By: Kent Engelke | Capitol Securities

The Russell 2000 has now dropped for four consecutive weeks, the longest decline since 2014. As noted several times, these were the shares that were expected to benefit from Trump’s agenda. Consumer sentiment, however, is surging; a surge that I believe is enabling the economy to experience greater than expected growth.

The headlines are inundated about mega-sized corporate CEOs abandoning the President. In an attempt to place this abandonment into proper perspective, last October the Clinton campaign stated that not a single CEO of an S&P 100 company endorsed the Republican nominee. I believed the lack of endorsement was his stance about globalism, espousing economic nationalism which would “gut” the infrastructure that the largest companies have spent billions in creating.

To the best of my knowledge, I am not aware of another time when sentiment surveys were surging at the same time at such levels of animosity and vitriol towards the President. I do think it is correct to write the entire establishment — both the left and the right — are against Trump.

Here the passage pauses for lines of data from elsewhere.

Computed values

Crystal, Symmetry, Case, experimental value, Method, Result
intermetallic Tb2Ni2Sn, "P4/mbm, #127", -, -, DFT-r2SCAN, energy of formation -0.59 eV/atom
promethium iridium silicide (PmIrSi2), "Cmcm, #63", (001) slab, -, DFT-r2SCAN, surface energy 1.39 J/m2
calcium palladium arsenide (CaPd2As), "Pnma, #62", -, -, DFT-r2SCAN, density 7.35 g/cm³; energy above competing phases -6 meV/atom; cohesive energy 4.15 eV/atom; states at Fermi level 0.40 per eV per atom
intermetallic LaGa2, "P6/mmm, #191", -, "formation enthalpy -208 kJ/mol (give or take 0.025, by direct synthesis calorimetry)", r²SCAN+rVV10, energy of formation -0.82 eV/atom
HfTa3Ga2, Fmm2, -, -, DFT-r2SCAN, density 13.77 g/cm³; energy above competing phases 21 meV/atom; cohesive energy 6.34 eV/atom; states at Fermi level 0.51 per eV per atom
barium bismuth oxide (Ba2Bi2O5), "P21/c, #14", -, -, DFT-HSE06, calculated least direct gap 3.00 eV
lithium titanium oxide (LiTi2O4), "P-1, #2", -, -, r²SCAN+U, shear modulus 55 GPa; Young's modulus 139 GPa
Mg3HgS4, P-43m, Au on Mg's site, -, "r²SCAN, against HSE06's band edges", "defect's donor level, below the conduction-band bottom 2.18 eV; defect's acceptor level, above the valence-band top 1.41 eV; defect's deepest level, from the nearer band edge 1.41 eV; peak of the defect's emission 1.04 eV; defect's classical barrier to capture 0.52 eV"
bismuth magnesium oxide (BiMgO3), "R3, #146", "neutral O vacancy, under oxygen-rich conditions", -, DFT-r2SCAN, defect formation energy 1.80 eV
lanthanum nickel cobalt oxide (La2NiCoO6), "R-3, #148", -, -, DFT-HSE06, net moment 0.30 μB/atom
Th6Mn23-type Co23Hf6, -, -, -, DFT-r2SCAN, bulk modulus 181 GPa
platinum hafnium silicide (Pt2HfSi), "Cmcm, #63", -, -, DFT-PBEsol, net moment 0.00 μB/atom
Ge5Te6, "R-3m, #166", -, -, optB86b-vdW, volume 27.3 Å³/atom
WMoB, Fmmm, (100) surface, -, the study of adsorption in HSE06+D4 (starting from r²SCAN's structures), adsorption energy of H by HSE06+D4 -1.21 eV
K2Ge2O5, Cc, -, -, r²SCAN+rVV10, net moment 0.00 μB/atom
La8Ti7Sb8SiO48, P312, -, -, DFT-HSE06, energy of formation -2.68 eV/atom
LiAlO2, I41/amd, -, -, DFT-r2SCAN, depth of the self-trapped hole's level 1.91 eV; hole self-trapping energy 0.609 eV
Cr3Mg2SbS8, "R-3m, #166", -, -, DFT-r2SCAN, shear modulus 31 GPa; Young's modulus 82 GPa
olivine ScLiGeO4, -, -, -, DFT-HSE06, calculated band gap 5.93 eV
MoSeS, P-3m1, Sb on Se's site, -, "the study of a defect (r²SCAN+rVV10, against HSE06's band edges)", "defect's formation energy in mid-gap, under the growth that favours it 0.49 eV"
barium scandium oxide (BaScO3), "Pm-3m, #221", -, -, r²SCAN+rVV10, energy of formation -3.12 eV/atom
calcium yttrium sulfide (CaY2S4), "Pnma, #62", -, -, DFT-r2SCAN, volume 23.8 Å³/atom
palladium sulfide (Pd5S2), "C2/c, #15", (100) slab, -, RPBE, adsorption energy of O by RPBE 1.514 eV; adsorption energy of OOH by RPBE 4.24 eV; adsorption energy of O less that of OOH by RPBE -2.72 eV
LiNiSb, F-43m, -, -, DFT-r2SCAN, energy of formation -0.36 eV/atom
ordered PbZr0.125Ti0.875O4, "Fmm2, #42", -, -, DFT-HSE06, calculated band gap 2.62 eV
Li7TaO6, R3, -, -, TASK, calculated excess of the least direct gap over the band gap in TASK 0.20 eV
GeSb2S4, R3m, -, -, an optimally tuned hybrid (PBE-based), tuned share of exact exchange at short range 16.3 %; spread of the Wannier function that it's tuned on 3.30 Å²
Hf2N2S, P-3m1, -, -, DFT-r2SCAN, net moment 0.00 μB/atom
In3Te2Se2, C2/m, -, -, r²SCAN+rVV10, elongation of the equilibrium shape 1.22; flatness of the equilibrium shape 1.16; share of the equilibrium shape on its main form of face 29 %; mean surface energy of the equilibrium shape 0.363 J/m²; formation energy of a 5 nm particle -0.430 eV per atom; sphericity of the equilibrium shape 0.90
intermetallic ZrCu4Ag, "F-43m, #216", (111) slab, -, r²SCAN+rVV10, surface energy 2.05 J/m2
intermetallic Nd5Rh8Sn15, "Pm, #6", -, -, DFT-r2SCAN, energy of formation -0.72 eV/atom
lutetium gold oxide (LuAuO2), "R-3m, #166", -, -, DFT-HSE06, calculated least direct gap 3.54 eV; calculated band gap with spin-orbit coupling 3.25 eV; density 10.62 g/cm³; energy above competing phases 31 meV/atom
First-principles data

* vacancy of O at the 180° domain wall on (11-20) in R3c LiNbO3, Y-wall geometry, charge state +2, defect at (0.25, 0.625, 0.875) in the paraelectric parent's rhombohedral setting, one defect per 82 Å² of wall area: HSE06 on r2SCAN+rVV10 geometries (remark: not checked against measurements; uncorrected for its images' field, which can attract the wall) barrier to the wall stepping through the defect in the more favourable direction 0.197 eV, domain-wall step barrier through the defect, harder direction 0.225 eV, overall migration barrier of the domain wall past the defect in the easier direction 0.291 eV, overall energy barrier for the domain wall to pass the defect, harder direction 0.326 eV
* Al(EtCp)Cl2 adsorbed on Al/Ir-terminated IrAl(110): detailed balance with unit sticking on r2SCAN+rVV10//rev-vdW-DF2 (remark: the same calculation in rev-vdW-DF2 missed its lab check on binding energies) log10(k_des/s⁻¹) at 200 °C -18.7, log10(k_des/s⁻¹) at 300 °C -12.0, log10(k_des/s⁻¹) at 400 °C -7.4
* bare ruthenium(0001), reaction [C6H5N]H* + Ti(NMe2)4 → [C6H5N]Ti(NMe2)3* + HNMe2 (Ti(NMe2)4 = tetrakis(dimethylamido)titanium) at a full inhibitor layer of aniline (bound by aniline → C6H6N* + ½ H2; 1.9 per nm²), surface cell area 1.57 nm²: rev-vdW-DF2//r2SCAN+rVV10 (remark: not checked against measurements) ΔE_TS (vs. separated reactants) -0.21 eV, transition-state energy relative to the adsorbed state 0.60 eV, reaction energy from the separated reactants to the adsorbed products -0.87 eV, reaction energy from the separated reactants to the separated products -0.53 eV
* Gd-doped wurtzite GaN with Gd on 33.3% of cation sites, (0001) growth plane, -2% biaxial strain, one quasi-random Ga32Gd16N48 simulation cell, free of domain walls: r2SCAN+rVV10 (remark: not checked against measurements) e33 1.00 C/m², e31 -0.77 C/m², e15 -0.59 C/m², effective e31 of a clamped film -1.26 C/m²
* OH-covered Cu2O(100) (5.6 bridging OH per nm²), a model for native Cu oxide, reaction O-H* + Ru(tmm)(CO)3 → O-Ru(CO)3(tmm·H)* (Ru(tmm)(CO)3 = tricarbonyl(trimethylenemethane)ruthenium) at a full inhibitor layer of acetic acid (bound by AcOH + OH* → C2H3O2* + H2O; 5.6 per nm²), less one molecule per cell,, lateral cell area 1.43 nm², under 10 Pa of gas: transition-state theory on r2SCAN+rVV10 (remark: not checked against measurements; other bonds change too; with estimated vibrations) log10 of the first-order pre-exponential factor for reaction of the adsorbed species in s⁻¹ at 250 °C 12.9, log10 of the surface reaction rate constant relative to the adsorbed state, k in s⁻¹, T = 250 °C -3.9
* rutile TiO2/SnO2 (001) superlattice, 1 and 3 cation planes in turn, stress-free, space group Cmmm, the ideal rutile cell's axes a ≤ b, single domain at 0 K and fixed strain: r2SCAN+rVV10 with PBEsol's Born charges and ε∞ (remark: this method missed its lab check; undoped rutile TiO2 comes out much too soft) mean static relative permittivity 19.9, out-of-plane static relative permittivity 18.7, static relative permittivity along the a axis 20.5, static ε_r along b 20.5, static ε_r along c 18.7
* Ta (Im-3m), free-standing 0.44 nm diameter [110] nanowire, 4 atoms per repeat, 300 K, current along the wire: PBEsol + non-self-consistent spin-orbit coupling on rescaled r2SCAN geometries (remark: not checked against measurements; run without spin, though it may be magnetic) G_ball (ΔE_F = -0.2 eV) 3.94 G₀, G_ball (ΔE_F = -0.1 eV) 3.99 G₀, G_ball (ΔE_F = +0.1 eV) 3.87 G₀, G_ball (ΔE_F = +0.2 eV) 3.46 G₀
* Ir (iridium) (No. 225), suspended (111)-oriented film, 0.67 nm in thickness,, 3 atomic planes, ordered array of 7.8 Cl adatoms per nm² on the upper surface, at 300 K, current flow in the [1-21] direction: DFT (r2SCAN) (remark: not checked against measurements; the adsorbed atoms are so close that they probably repel and overlap) width-normalized ballistic conductance at ΔE_F = -0.2 eV 14.3 G₀/nm, width-normalized ballistic conductance at ΔE_F = -0.1 eV 14.4 G₀/nm, width-normalized ballistic conductance at ΔE_F = +0.1 eV 14.4 G₀/nm, width-normalized ballistic conductance at ΔE_F = +0.2 eV 15.0 G₀/nm
* SiO2 (amorphous, ordinary density, from bond switching), one CO molecule, diffusion bottleneck in a single cell, Si10O10 ring, centred 2.5 Å from the closest atom of the pristine glass, closest O···O contact 2.68 Å: r2SCAN+rVV10 (remark: the glass is a bond-switching model) hop distance over the barrier 5.3 Å, maximum net displacement of a glass atom in the jump over the barrier 0.1 Å, diffusion barrier of that individual hop from its less stable site, with coarser settings 0.24 eV, barrier height of that single hop above the lower of its two minima, at coarser numerical settings 0.45 eV
* interstitial H in amorphous In-Ga-Zn-O with an In:Ga:Zn atomic ratio of 1:3:6, simulation cell of 154 atoms, sample ID 8: HSE06 + transition-state theory with r2SCAN prefactors (remark: a learned potential made the glass; the activation energy is too high, to judge by measurements) E_a of defect diffusion in charge state +1, 100–400 °C 1.22 eV, base-10 logarithm of the diffusivity prefactor D_0 in cm²/s in the +1 charge state, 100–400 °C -1.0
* an isolated pair of neutral Na and Lu atoms, lowest electronic state found, head-on collision, by centre-of-mass energy: scalar-relativistic Hartree-Fock (remark: not checked against measurements) r_min at 1 eV 2.467 Å, r_min at 3 eV 2.050 Å, r_min at 10 eV 1.630 Å, r_min at 30 eV 1.304 Å, r_min at 100 eV 0.982 Å, r_min at 300 eV 0.733 Å
* nitrogen-containing SiO2 on the ±(0001) surfaces of 4H-SiC, C atom (bonded to 3 Si at 1.81 to 1.85 Å; 1.6 Å from the defect's centre; 0.9 Å into the 4H-SiC from the interface at the C face (000-1) of 4H-SiC) at interstitial H (charge -1; 0.7 Å into the amorphous SiO2 from the interface at the C face (000-1) of 4H-SiC) in a stack: PBEsol ΔSCF on HSE06 geometries (remark: atoms' shifts narrowly missed their lab check; one small model of the interface; the H stays a proton, with its electrons on the stack's own atoms) XPS binding-energy shift of C 1s from the same atom's defect-free value -3.58 eV, C 1s chemical shift due to initial-state effects, relative to the same atom in the defect-free system -3.48 eV, final-state term of ΔE_B(C 1s) relative to the same atom in the defect-free model -0.10 eV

This begets the question — why are sentiment surveys around levels that were last experienced in 2000 or in some cases 1980? Sentiment surveys are the ultimate feedback indicator, defined as not necessarily indicating where we are going, but where we have been.

The political headlines are horrific.

In my view, I think we are at the cusp of radical change. Either the political headlines become entirely irrelevant as the economy surges, or the economy stalls and the headlines are indeed the reflection of society’s emerging sentiments.

I think the former. Sentiment surveys are surging on a reprieve of new regulations. Home values are rising and so is job creation if one has skills. The reprieve of regulations is allowing a nominal increase in monetary velocity. All the above are reasons why the data is suggesting greater than expected growth. All that is now needed is tax reform.

The President has been believed to be metaphorically dead many times before, but only to rebound and accomplish the impossible.

I am a huge Rocky fan. Are we entering into the twelfth round and the growth and regulatory/tax reform does occur? I knew there would be setbacks to turning words into policy, but few would have suggested the path that has occurred.

Markets were listless yesterday as trading was about 19% lower than the 30-day average. Some are beginning to turn their attention to the Jackson Hole Summit where several high profile central bankers are scheduled to speak. The forum begins Thursday.

Last night, the foreign markets were up. London was up 0.68%, Paris was up 0.50% and Frankfurt was up 0.75%. China was up 0.10%, Japan was down 0.05% and Hang Sang was up 0.91%.

The Dow should open quiet, but nervously higher. The 10-year is off 7/32 to yield 2.21%.